The folks at Ward's have been very supportive of our work and allowed us to return the J$6000 (~US$100) bit without any hassle. That saved the project a good chunk of change. These are some pics of this drill I hauled there and what the entombment looked like when I visited again July 7. You can see these and other images in the Big Spring Reconstruction, Castleton album on my webshots account ->

I am still working at the National Water Commission's Quality Assurance (NWC QA) lab for the western region, usually one day a week. My supervisor there Richard Meggo told me that he's leaving to pursue his PhD in Environmental Engineering at the University of Iowa. In fact, his last day is today! Good luck Mr. Meggo!!! The composting facility at the Retirement Landfill is dying a natural death. PCV Pat W has left the responsible agency, and calls to her former counterpart have been mysteriously "disconnected" and not returned.

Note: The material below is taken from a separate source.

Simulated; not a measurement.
{"formula": "Pt(HF2)F4", "space_group": "C2/m", "property": "orbital make-up of the electronic states", "method": {"name": "r²SCAN+rVV10, with Löwdin's projections of the states", "program": "our DFT code", "known_error": "In our tests on 61 crystals, our DFT code and VASP agreed within 0.05 eV on a centre and 1 point on a share nine times in ten, but another choice of orbitals often changes a share by 10 to 60% of itself, and typically moves a centre by 0.1 eV, or by 0.3 for an early metal's d and 0.7 for a metal's p."}, "notes": ["Our DFT code projects the states on free atoms' orbitals, made orthogonal by Löwdin's method, and our own script averages over energy, so counts and shares are approximate.", "A shell's centre is the mean energy of the middle 80% of its filled states, over all its element's atoms, and its marks are the means around their 10% and 90% points. Its count includes its share of the bonds, so a formally empty shell has one too.", "What a shell has below the lowest energy that is counted, as in the 2s bands of N, O and F, is left out, so its count can be short.", "Energies are from the valence-band top, and states are counted down to −12 eV. A shell may have gaps between its marks, so its centre is a mean and needn't be a level. Weight in a distant band can pull a mark far out, and the centre too.", "The shares of the highest filled and the lowest empty state are means over any states that are degenerate with them. Those within 0.3 eV can differ, since a flatter band nearby can outweigh that state.", "The rest of the states lies in shells that aren't named, such as most elements' outer s, or in no orbital, as between the atoms. Most metals' empty p shells aren't projected on, so their neighbours' counts and shares take in part of that weight.", "These states are calculated without spin–orbit coupling, which would split Pt 5d.", "The remaining notes are on the crystal's structure and ground state.", "Without a U, the gap in r²SCAN+rVV10 of a compound with moments on an open d shell can be several times too narrow.", "With spin–orbit coupling a gap in r²SCAN+rVV10 is usually too narrow, so it needn't be nearer the real one than the gap without.", "The magnetic orders were compared without spin–orbit coupling, which is strong on Pt, and can change which is lowest.", "r²SCAN+rVV10 can choose the wrong magnetic order, or give one to a crystal that really has none."], "values": {"filled_shells": {"Pt 5d": {"electrons_per_atom": 7.0, "centre_eV": -4.38, "lower_mark_eV": -6.8, "upper_mark_eV": -0.3}, "H 1s": {"electrons_per_atom": 0.3, "centre_eV": -8.35, "lower_mark_eV": -9.0, "upper_mark_eV": -4.7}, "F 2p": {"electrons_per_atom": 5.4, "centre_eV": -3.4, "lower_mark_eV": -6.6, "upper_mark_eV": -1.0}}, "shares_within_0.3_eV_of_the_valence_band_top_percent": {"F 2p": 61, "Pt 5d": 38, "the rest": 1}, "shares_within_0.3_eV_of_the_conduction_band_bottom_percent": {"F 2p": 56, "Pt 5d": 43, "the rest": 1}, "shares_of_the_highest_filled_state_percent": {"F 2p": 63, "Pt 5d": 36, "the rest": 1}, "shares_of_the_lowest_empty_state_percent": {"F 2p": 56, "Pt 5d": 43, "the rest": 1}}, "structure": {"cell": {"a": 4.976, "b": 8.273, "c": 5.249, "beta": 117.4}, "sites": [["Pt", "2a", 0, 0, 0], ["H", "2c", 0, 0, 0.5], ["F", "4i", 0.1777, 0, 0.7364], ["F", "8j", 0.229, 0.3412, 0.7686]], "relaxed_in": "r²SCAN+rVV10", "starting_structure": "a calculated one from the Alexandria database"}, "ground_state": {"method": "r²SCAN+rVV10", "program": "our DFT code", "energy_above_hull_meV_per_atom": 4, "magnetic_order": "antiferromagnetic"}, "run_times": {"this_property": ["Our DFT code, r²SCAN+rVV10 single point with density of states (16 atoms, 196 k-points, 1,014-point k-mesh for the density of states, spin-polarised): 45 s on 16 vCPUs (Intel Xeon)."]}}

I'm still helping out with the Homework Club at the Peace and Justice Center. This community center in one of MoBay's poorest communities hosts this after-school program for kids involving arts and crafts, skills development, and of course homework help. I found at this center a group of Jamaicans that I can actually play football (soccer) with and keep up. They are aged 10-12. The program is on break now, but we're planning a summer camp Aug 8-17 that I'm really excited about! The search for the master thesis is heading toward some work I've started in conjunction with the Water Resources Authority (WRA). We are planning to develop a tool to help WRA professionals approve or deny the proposed on-site sanitation systems in new developments. We'll then pilot it in St. James and throughout the western regions, assuming I can locate the underground water maps each of the parishes purchased. It'll hard to put up any cool flashy pics of this work (unless you wanna see more poo pics Sparticus!), but if successful it would be used for development proposed throughout the country.

All right, I know I've been overdue, but 'nuff for now. Life for me is good now. I wish you all the same.